That company’s requirement is typical of many industrial applications today, in which efficiently designed cabling systems can play a major role in the profitability of the overall system. Consider for example, an automotive production line, in which adjustable vehicle seat assemblies must be tested as rapidly as possible as they reach a particular test station. The station contains test equipment and a power source that must be dynamically connected to each seat via multiple cables. Once the tests are complete, the cables must be disconnected, in preparation for arrival of the next seat assembly. This operation is repeated every few minutes, on a daily basis. The more rapidly those cables can be connected and disconnected, the higher the number of seats that can be tested each day. Traditionally, the complexity of mating and un-mating the multiple separate cables has necessitated a human operator but with the correct interconnect can be automated as well.
Rapid cable connection/disconnection capability is not the only factor in the efficient operation of the test station. The cable connectors themselves must be capable of a high number of mating cycles, so that the line can run without interruption for months at a time. Moreover, when the inevitable connector failure does occur, rapid repair or replacement capability is essential to avoid production line shutdown.
In this paper, we will examine the solution to these cabling and connector challenges, as well as the factors that differentiate the products from four major connector manufacturers.

Cable chaos

We’ve all experienced cable chaos at some time or another (Figure 1). In many industrial environments, however, the same is not true – especially in testing environments, where operators may need to connect and disconnect multiple cables and hoses on a routine and frequent basis. In this case, cable chaos can directly result in loss of productivity, safety issues and even emergency production line stoppage.

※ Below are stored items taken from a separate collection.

Simulation summary

| Formula | Symmetry | Method | Result |
|---|---|---|---|
| ZrV2Se4 | Cm | r2SCAN and PBEsol+U | effective e$_{33}$ along the optimum direction 0.53 C/m²; longitudinal d$_{max}$ 5.3 pC/N; largest shear piezoelectric strain coefficient 7.0 pC/N; magnitude of the hydrostatic piezoelectric coefficient d$_{h}$ 0.6 pC/N; longitudinal g$_{max}$ 32.6 mV m/N; largest squared electromechanical coupling coefficient for thickness vibration 1.3 % |
| AuBrF$_{6}$ | P2$_{1}$ | r2SCAN+rVV10 and r2SCAN | effective e$_{33}$ along the optimum direction 0.10 C/m² |
| TeOF$_{2}$ | P2$_{1}$ | r2SCAN | effective e$_{33}$ along the optimum direction 0.45 C/m²; longitudinal g$_{max}$ 330 mV m/N; largest squared electromechanical coupling coefficient for thickness vibration 7.6 %; square of the largest thickness-shear coupling factor k 27.6 %; largest effective transverse piezoelectric coefficient of a clamped film 0.90 C/m²; maximum piezoelectric energy-harvesting figure of merit (FOM) 6.4 GPa |
| ordered Mg$_{0.75}$Cd$_{0.25}$Se | P$\bar{4}$3m | r2SCAN+rVV10 and r2SCAN | effective e$_{33}$ along the optimum direction 0.28 C/m²; longitudinal d$_{max}$ 5.7 pC/N; largest shear piezoelectric strain coefficient 9.8 pC/N; magnitude of the hydrostatic piezoelectric coefficient d$_{h}$ 0.0 pC/N; longitudinal g$_{max}$ 84.8 mV m/N; largest squared electromechanical coupling coefficient for thickness vibration 1.4 % |
| InGa$_{2}$Sb$_{3}$ | Cc | r2SCAN+rVV10 and r2SCAN | effective e$_{33}$ along the optimum direction 0.24 C/m²; longitudinal d$_{max}$ 3.2 pC/N; largest shear piezoelectric strain coefficient 5.5 pC/N; magnitude of the hydrostatic piezoelectric coefficient d$_{h}$ 0.0 pC/N; longitudinal g$_{max}$ 20.6 mV m/N; largest squared electromechanical coupling coefficient for thickness vibration 0.4 % |
| ZnBeS2 | I-42d | r2SCAN | effective e$_{33}$ along the optimum direction 0.01 C/m²; longitudinal d$_{max}$ 0.1 pC/N; largest shear piezoelectric strain coefficient 0.5 pC/N; magnitude of the hydrostatic piezoelectric coefficient d$_{h}$ 0.0 pC/N; longitudinal g$_{max}$ 1.6 mV m/N; largest squared electromechanical coupling coefficient for thickness vibration 0.0 % |
| MgHgSe2 | I-42d | r2SCAN+rVV10 and r2SCAN | effective e$_{33}$ along the optimum direction 0.33 C/m²; longitudinal d$_{max}$ 7.6 pC/N; largest shear piezoelectric strain coefficient 13.3 pC/N; magnitude of the hydrostatic piezoelectric coefficient d$_{h}$ 0.0 pC/N; longitudinal g$_{max}$ 65.4 mV m/N; largest squared electromechanical coupling coefficient for thickness vibration 1.2 % |
| Cu$_{2}$CdSiSe$_{2}$S$_{2}$ | Fmm2 | r2SCAN | effective e$_{33}$ along the optimum direction 0.34 C/m²; longitudinal d$_{max}$ 4.1 pC/N; largest shear piezoelectric strain coefficient 7.7 pC/N; magnitude of the hydrostatic piezoelectric coefficient d$_{h}$ 1.5 pC/N; longitudinal g$_{max}$ 44.1 mV m/N; largest squared electromechanical coupling coefficient for thickness vibration 1.0 % |
| SrBi$_{5}$O$_{9}$ | P1 | r2SCAN+rVV10 and HSE06 | effective e$_{33}$ along the optimum direction 2.56 C/m²; magnitude of the hydrostatic piezoelectric coefficient d$_{h}$ 25.7 pC/N; longitudinal g$_{max}$ 81.7 mV m/N; largest squared electromechanical coupling coefficient for thickness vibration 12.8 % |
| GeSbF5 | P1 | r2SCAN+rVV10 and r2SCAN | effective e$_{33}$ along the optimum direction 1.23 C/m²; longitudinal d$_{max}$ 48.2 pC/N; largest shear piezoelectric strain coefficient 99.5 pC/N; magnitude of the hydrostatic piezoelectric coefficient d$_{h}$ 36.9 pC/N; longitudinal g$_{max}$ 413 mV m/N; largest squared electromechanical coupling coefficient for thickness vibration 44.2 % |
| Ti$_{2}$Pt$_{2}$InSb | I$\bar{4}$2d | r2SCAN | effective e$_{33}$ along the optimum direction 0.60 C/m²; longitudinal d$_{max}$ 4.5 pC/N; largest shear piezoelectric strain coefficient 7.8 pC/N; magnitude of the hydrostatic piezoelectric coefficient d$_{h}$ 0.0 pC/N; longitudinal g$_{max}$ 19.9 mV m/N; largest squared electromechanical coupling coefficient for thickness vibration 0.7 % |
| CaLaMnCrO$_{6}$ | Pc | r2SCAN+U and HSE06 | effective e$_{33}$ along the optimum direction 0.28 C/m²; longitudinal d$_{max}$ 1.6 pC/N; largest shear piezoelectric strain coefficient 2.2 pC/N; magnitude of the hydrostatic piezoelectric coefficient d$_{h}$ 0.3 pC/N; longitudinal g$_{max}$ 8.2 mV m/N; largest squared electromechanical coupling coefficient for thickness vibration 0.1 % |
| PbNi(SeO3)2 | Cmc21 | r2SCAN+U and HSE06 | effective e$_{33}$ along the optimum direction 1.38 C/m²; longitudinal d$_{max}$ 33.0 pC/N; largest shear piezoelectric strain coefficient 85.2 pC/N; magnitude of the hydrostatic piezoelectric coefficient d$_{h}$ 2.7 pC/N; longitudinal g$_{max}$ 149 mV m/N; largest squared electromechanical coupling coefficient for thickness vibration 8.2 % |
| ZnCoFe$_{4}$O$_{8}$ | F$\bar{4}$3m | r2SCAN+U and HSE06 | effective e$_{33}$ along the optimum direction 0.02 C/m²; longitudinal d$_{max}$ 0.1 pC/N; largest shear piezoelectric strain coefficient 0.2 pC/N; magnitude of the hydrostatic piezoelectric coefficient d$_{h}$ 0.0 pC/N; longitudinal g$_{max}$ 0.8 mV m/N; largest squared electromechanical coupling coefficient for thickness vibration 0.0 % |
| Al$_{2}$CO | Pna2$_{1}$ | r2SCAN | effective e$_{33}$ along the optimum direction 1.46 C/m²; longitudinal d$_{max}$ 7.0 pC/N; largest shear piezoelectric strain coefficient 7.8 pC/N; magnitude of the hydrostatic piezoelectric coefficient d$_{h}$ 2.1 pC/N; longitudinal g$_{max}$ 61.3 mV m/N; largest squared electromechanical coupling coefficient for thickness vibration 7.0 % |
| Ca4Mg3H14 | P-62m | r2SCAN | effective e$_{33}$ along the optimum direction 0.58 C/m²; longitudinal d$_{max}$ 8.5 pC/N; largest shear piezoelectric strain coefficient 16.9 pC/N; magnitude of the hydrostatic piezoelectric coefficient d$_{h}$ 0.0 pC/N; longitudinal g$_{max}$ 62.5 mV m/N; largest squared electromechanical coupling coefficient for thickness vibration 2.8 % |
| CuGaAlO$_{4}$ | P4$_{1}$22 | r2SCAN and HSE06 | effective e$_{33}$ along the optimum direction 0.00 C/m²; longitudinal d$_{max}$ 0.0 pC/N; largest shear piezoelectric strain coefficient 0.5 pC/N; magnitude of the hydrostatic piezoelectric coefficient d$_{h}$ 0.0 pC/N; longitudinal g$_{max}$ 0.0 mV m/N; largest squared electromechanical coupling coefficient for thickness vibration 0.0 % |
| ordered Sn$_{0.125}$Ge$_{0.875}$Te | R3m | r2SCAN+rVV10 and r2SCAN | effective e$_{33}$ along the optimum direction 2.66 C/m²; longitudinal d$_{max}$ 79.1 pC/N; largest shear piezoelectric strain coefficient 154 pC/N; magnitude of the hydrostatic piezoelectric coefficient d$_{h}$ 34.6 pC/N; longitudinal g$_{max}$ 124 mV m/N; largest squared electromechanical coupling coefficient for thickness vibration 18.6 % |
| GaAlCrF$_{6}$ | C2 | r2SCAN+U and HSE06 | effective e$_{33}$ along the optimum direction 0.43 C/m²; longitudinal d$_{max}$ 11.7 pC/N; largest shear piezoelectric strain coefficient 23.8 pC/N; magnitude of the hydrostatic piezoelectric coefficient d$_{h}$ 10.4 pC/N; longitudinal g$_{max}$ 165 mV m/N; largest squared electromechanical coupling coefficient for thickness vibration 4.6 % |
| Gd$_{2}$MoO$_{6}$ | I$\bar{4}$2m | r2SCAN and HSE06 | effective e$_{33}$ along the optimum direction 0.66 C/m²; magnitude of the hydrostatic piezoelectric coefficient d$_{h}$ 0.0 pC/N; longitudinal g$_{max}$ 175 mV m/N; largest squared electromechanical coupling coefficient for thickness vibration 2.2 %; largest effective transverse piezoelectric coefficient of a clamped film 1.48 C/m² |
| LaRhSbO6 | P312 | PBEsol+U | effective e$_{33}$ along the optimum direction 0.33 C/m²; longitudinal d$_{max}$ 3.8 pC/N; largest shear piezoelectric strain coefficient 8.3 pC/N; magnitude of the hydrostatic piezoelectric coefficient d$_{h}$ 0.0 pC/N; longitudinal g$_{max}$ 24.4 mV m/N; largest squared electromechanical coupling coefficient for thickness vibration 0.3 % |
| BaSr$_{2}$Mn$_{2}$Si$_{4}$O$_{14}$ | C2 | r2SCAN+U and HSE06 | effective e$_{33}$ along the optimum direction 0.47 C/m²; longitudinal d$_{max}$ 12.3 pC/N; largest shear piezoelectric strain coefficient 30.2 pC/N; magnitude of the hydrostatic piezoelectric coefficient d$_{h}$ 1.1 pC/N; longitudinal g$_{max}$ 139 mV m/N; largest squared electromechanical coupling coefficient for thickness vibration 1.7 % |
| AgCrP2Se6 | C2 | r2SCAN+rVV10 and PBEsol+U | effective e$_{33}$ along the optimum direction 0.06 C/m²; longitudinal d$_{max}$ 1.0 pC/N; largest shear piezoelectric strain coefficient 3.2 pC/N; magnitude of the hydrostatic piezoelectric coefficient d$_{h}$ 0.4 pC/N; longitudinal g$_{max}$ 7.0 mV m/N; largest squared electromechanical coupling coefficient for thickness vibration 0.0 % |
| beta-SnB$_{4}$O$_{7}$ | - | r2SCAN | effective e$_{33}$ along the optimum direction 1.76 C/m²; longitudinal d$_{max}$ 7.4 pC/N; largest shear piezoelectric strain coefficient 15.9 pC/N; magnitude of the hydrostatic piezoelectric coefficient d$_{h}$ 4.4 pC/N; longitudinal g$_{max}$ 33.5 mV m/N; largest squared electromechanical coupling coefficient for thickness vibration 4.9 % |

Figure 2: ODU-MAC series of connectors.

Figure 2: ODU-MAC series of connectors.

Eliminating the chaos

Fortunately, recent developments in technology have provided improved solutions, such as the modular connector. Figure 2 shows the diversity of different connector types in the ODU-MAC series. In the event of any single connector failure, its module can be easily removed from the mounting frame and replaced.

In addition, the ODU-MAC Series offers six standard docking frames in various sizes and floating behavior, as well as a housing option with a choice of locking mechanisms. The frame models are used exclusively for automatic docking applications, while the housing models are used in applications that require manual mating. Particularly noteworthy is the ‘P’ Power frame model designed for use with power connector modules. Its large guide pins guarantee safe and secure docking when high voltages or currents are present.

When an equipment manufacturer needs to select the most suitable modular connector, there are several functional and operational characteristics to consider:

Functional characteristics
* What types of connection interfaces are supported?
* How diverse a range of docking frames and sizes are offered?
* How many connections can fit into the frame?
* How easy is it to configure a complete connector?
* Are there any module combination restrictions?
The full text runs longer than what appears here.